The convert, the young child of God, must remember that by this union with Christ he becomes entirely a heavenly part of Christ from the first, linked with everything heavenly and eternal. Everything here is to be as out from another realm. That should be kept in view. We should have a very different kind of believer if that were always kept to the fore. That is God's standpoint, God's mind.
This, then, brings us to the point at which that eternal and heavenly relationship is resumed. It is not the commencement but the resumption in Christ of something that was broken off, interrupted, and which ought never to have suffered such an interruption.
Nothing But What Is of Christ Allowed By God In the Ultimate Issue
Before we deal wit the point of resumption, we will spend a few moments in looking yet further at the implication of what has been emphasized already. Nothing but what is of Christ is allowed by God in the ultimate issue. Now, because that is true, all the activities of God in discipline are introduced and pursued. All the discipline which comes by failure, for example, is followed out. Failure is in the way of God's thought now, a necessity as it were. Lives reach a point, and then are unable to get beyond that point; there is a going on so far in a measure of blessing, and then the state of things changes, the kind of blessing that has been is withheld, and a state of things ensues which has but one issue, that of an absolute necessity for a new position in the Lord. It is not that the Lord blesses what is not of Christ in such a period, but in His grace and mercy. He blesses us, in order to lead us on in Christ: then, when we have come to a place where we have a certain knowledge of the Lord, the Lord suspends that outward blessing, and we pass into a time of trial, of conscious failure, defeat, arrest, helplessness, and we are found before long in that realm saying: My need is of a new place with the Lord, a new experience of the Lord, a new knowledge of the Lord. All that has been, has been very wonderful, but it is as nothing now, and the need now is of a new place with the Lord.
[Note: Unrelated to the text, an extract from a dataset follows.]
Trigonal CsRbSnF6 from first principles

This crystal was built from CsRbSnF6 (P3m1; itself made from Rb2SnF6 by substitution) by rearranging the Rb and Cs atoms into a pattern of space group P-3m1.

That will go on to the end. The experience is not relative to the early stages alone, but continued throughout the course. How many of us have cried, Lord, we need a new position! What is this? It is the outworking of this law, that with God nothing but what is of Christ is allowed. Only that which is of Christ can be effective, and our experience means that more of the mixture has to go, and Christ has to take its place. Failure leads to that.